A gap for PPT entanglement (1609.07079v1)

Abstract: Let $W$ be a finite dimensional vector space over a field with characteristic not equal to 2. Denote by $\text{Sym}(V)$ and $\text{Skew-Sym}(V)$ the subspaces of symmetric and skew-symmetric tensors of a subspace $V$ of $W\otimes W$, respectively.
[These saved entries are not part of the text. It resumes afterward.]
| Crystal | Symmetry | Case | Method | Remark | ΔE_sub [eV] |
|---|---|---|---|---|---|
| hexagonal niobium diboride | - | Fe replacing Nb, sublattice concentration 1/8 | SevenNet-l3i5 (machine-learned potential) | - | 2.0 |
| wadsleyite-type zinc silicate | - | Co replacing Zn (site 2 of 3), sublattice concentration 1/8 | DFT-HSE06 | doubtful: it includes the strain energy of another functional's geometry | -0.3 |
| HfGeN2O | Cm | S replacing N (next to 2 Ge and 1 Hf), sublattice concentration 1/14 | DFT-PBEsol | doubtful | 0.8 |
| ScHf2Co4Si4 | C2/m | Nb replacing Hf, sublattice concentration 1/6 | DFT-PBEsol | - | 0.5 |
| BaPt2P3 | P2_1/c | Co replacing Pt (site 1 of 3), sublattice concentration 1/8 | DFT (LDA) | doubtful: it includes the strain energy of another functional's geometry | 1.3 |
| P2WO8 | P-1 | S replacing O (site 4 of 6), sublattice concentration 1/32 | r²SCAN+rVV10 | - | 4.1 |
| PtPd3Te8 | C2/m | Br replacing Te (site 2 of 3), sublattice concentration 1/24 | DFT-PBEsol | - | 0.1 |
| Y2PdGa | P2_1/m | Cu replacing Pd, sublattice concentration 1/8 | DFT-r2SCAN | - | 1.3 |
| Ti6Ir7Al16 | Fm-3m | Au replacing Ir (site 1 of 2), sublattice concentration 1/7 | DFT-PBEsol | - | 0.7 |
| RuIrCu2Al8 | P422 | Co replacing Cu (next to 8 Al and 2 Ru), sublattice concentration 1/8 | DFT-r2SCAN | - | -0.4 |
| Ga2S2Te | I4_1md | As replacing Te, sublattice concentration 1/6 | PBEsol+D3(BJ) | doubtful: it includes the strain energy of another functional's geometry | 1.4 |
| Ta5VSn2 | P-4m2 | Nb replacing vanadium, sublattice concentration 1/4 | PET-MAD-S 1.6 (machine-learned potential) | - | -0.3 |
| TeO2 (tellurium dioxide) | C2/c | Bi replacing Te, sublattice concentration 1/8 | DFT (LDA) | doubtful: it includes the strain energy of another functional's geometry | 0.6 |
| ScNi2B | P3_212 | Ag replacing Ni, sublattice concentration 1/18 | DFT (LDA) | doubtful: it includes the strain energy of another functional's geometry | 1.6 |
| paraelectric barium aluminate | - | As replacing O (5-fold site), sublattice concentration 1/24 | r²SCAN+D3(BJ)-ATM | - | 7.4 |
| KClF6 | R-3 | S replacing Cl, sublattice concentration 1/4 | DFT-HSE06 | doubtful: it includes the strain energy of another functional's geometry | -6.5 |
| pyrite-type tin dioxide | Pa-3 | Si replacing O, sublattice concentration 1/16 | r²SCAN+D3(BJ)-ATM | - | 6.2 |
| La2RuCo3 | P6_3/mmc | Ag replacing Ru, sublattice concentration 1/6 | DFT-r2SCAN | - | 0.7 |
| ZrTi2C3 | I4/mmm | N replacing C (next to 2 Ti and 4 Zr), sublattice concentration 1/15 | DFT-PBEsol | - | -2.5 |
| HfCoSi | Pnma | Cd replacing Hf, sublattice concentration 1/8 | DFT-PBEsol | - | 2.7 |
| NiHfP2 | P4/nmm | Co replacing Ni, sublattice concentration 1/8 | MS1 | doubtful: it includes the strain energy of another functional's geometry | 0.0 |
| Pt2In3 | P-3m1 | Hf replacing In (6-fold site), sublattice concentration 1/18 | DFT-PBEsol | - | -0.8 |
| TaWMo2Se8 | P-6m2 | Bi substituting for Mo, 1 in 6 | rev-vdW-DF2 | - | 4.2 |
| ordered Sn0.375Ge0.375Si0.25 | Pm | In replacing Sn (next to 1 Ge, 1 Si and 2 Sn), sublattice concentration 1/12 | vdW-DF2 | doubtful: it includes the strain energy of another functional's geometry | 0.1 |
| YCuS2 | P2_12_12_1 | P replacing S (site 1 of 2), sublattice concentration 1/16 | DFT-r2SCAN | - | 2.3 |
| Cu4In3Sn | Pmm2 | Ga replacing In (site 2 of 3), sublattice concentration 1/12 | AM05 | doubtful: it includes the strain energy of another functional's geometry | -0.1 |
| BaScAs | P4/nmm | Pb substituting for As, 1 in 8 | PET-OMat-S (machine-learned potential) | - | 1.8 |
| NbReS4 | P-1 | Bi substituting for Nb, 1 in 6 | SevenNet-0 (machine-learned potential) | doubtful: it includes the strain energy of another functional's geometry | 3.3 |
| Hf2ZrAl | P4/mmm | Pb replacing Al, sublattice concentration 1/8 | DFT-r2SCAN | - | 0.6 |
| CsMg2Zn2As3 | P-4m2 | Sr substituting for Cs, 1 in 4 | DFT-HSE06 | doubtful: it includes the strain energy of another functional's geometry | 0.6 |
| Zr4AuGe | P4/mcc | Bi substituting for Ge, 1 in 4 | DFT-r2SCAN | - | 1.5 |
| C15 LaRh2 | Fd-3m | Ni substituting for Rh, 1 in 16 | r²SCAN+rVV10 | - | 0.4 |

In this paper we show that if $V$ is generated by tensors with tensor rank 1, $V=\text{Sym}(V)\oplus\text{Skew-Sym}(V)$ and $W$ is the smallest vector space such that $V\subset W\otimes W$ then $\dim(\text{Sym}(V))\geq\max{\frac{2\dim(\text{Skew-Sym}(V))}{\dim(W)}, \frac{\dim(W)}{2}}$. This result has a straightforward application to the separability problem in Quantum Information Theory: If $\rho\in M_k\otimes M_k\simeq M_{k^2}$ is separable then $\text{rank}(Id+F)\rho(Id+F)\geq\text{max}{ \frac{2}{r}\text{rank}(Id-F)\rho(Id-F), \frac{r}{2}},$ where $F\in M_k\otimes M_k$ is the flip operator, $Id\in M_k\otimes M_k$ is the identity and $r$ is the marginal rank of $\rho+F\rho F$. We prove the sharpness of this inequality. Moreover, we show that if $\rho\in M_k\otimes M_k$ is positive under partial transposition (PPT) and $\text{rank }(Id+F)\rho(Id+F)=1$ then $\rho$ is separable. This result follows from Perron-Frobenius theory. We also present a large family of PPT matrices satisfying $\text{rank}(Id+F)\rho(Id+F)\geq r\geq \frac{2}{r-1} \text{rank}(Id-F)\rho(Id-F)$. There is a possibility that an entangled PPT matrix $\rho\in M_k\otimes M_k$ satisfying $1<\text{rank}(Id+F)\rho (Id+F)<\frac{2}{r} \text{rank}(Id-F)\rho (Id-F)$ exists. However, the family referenced above shows that finding one shall not be trivial.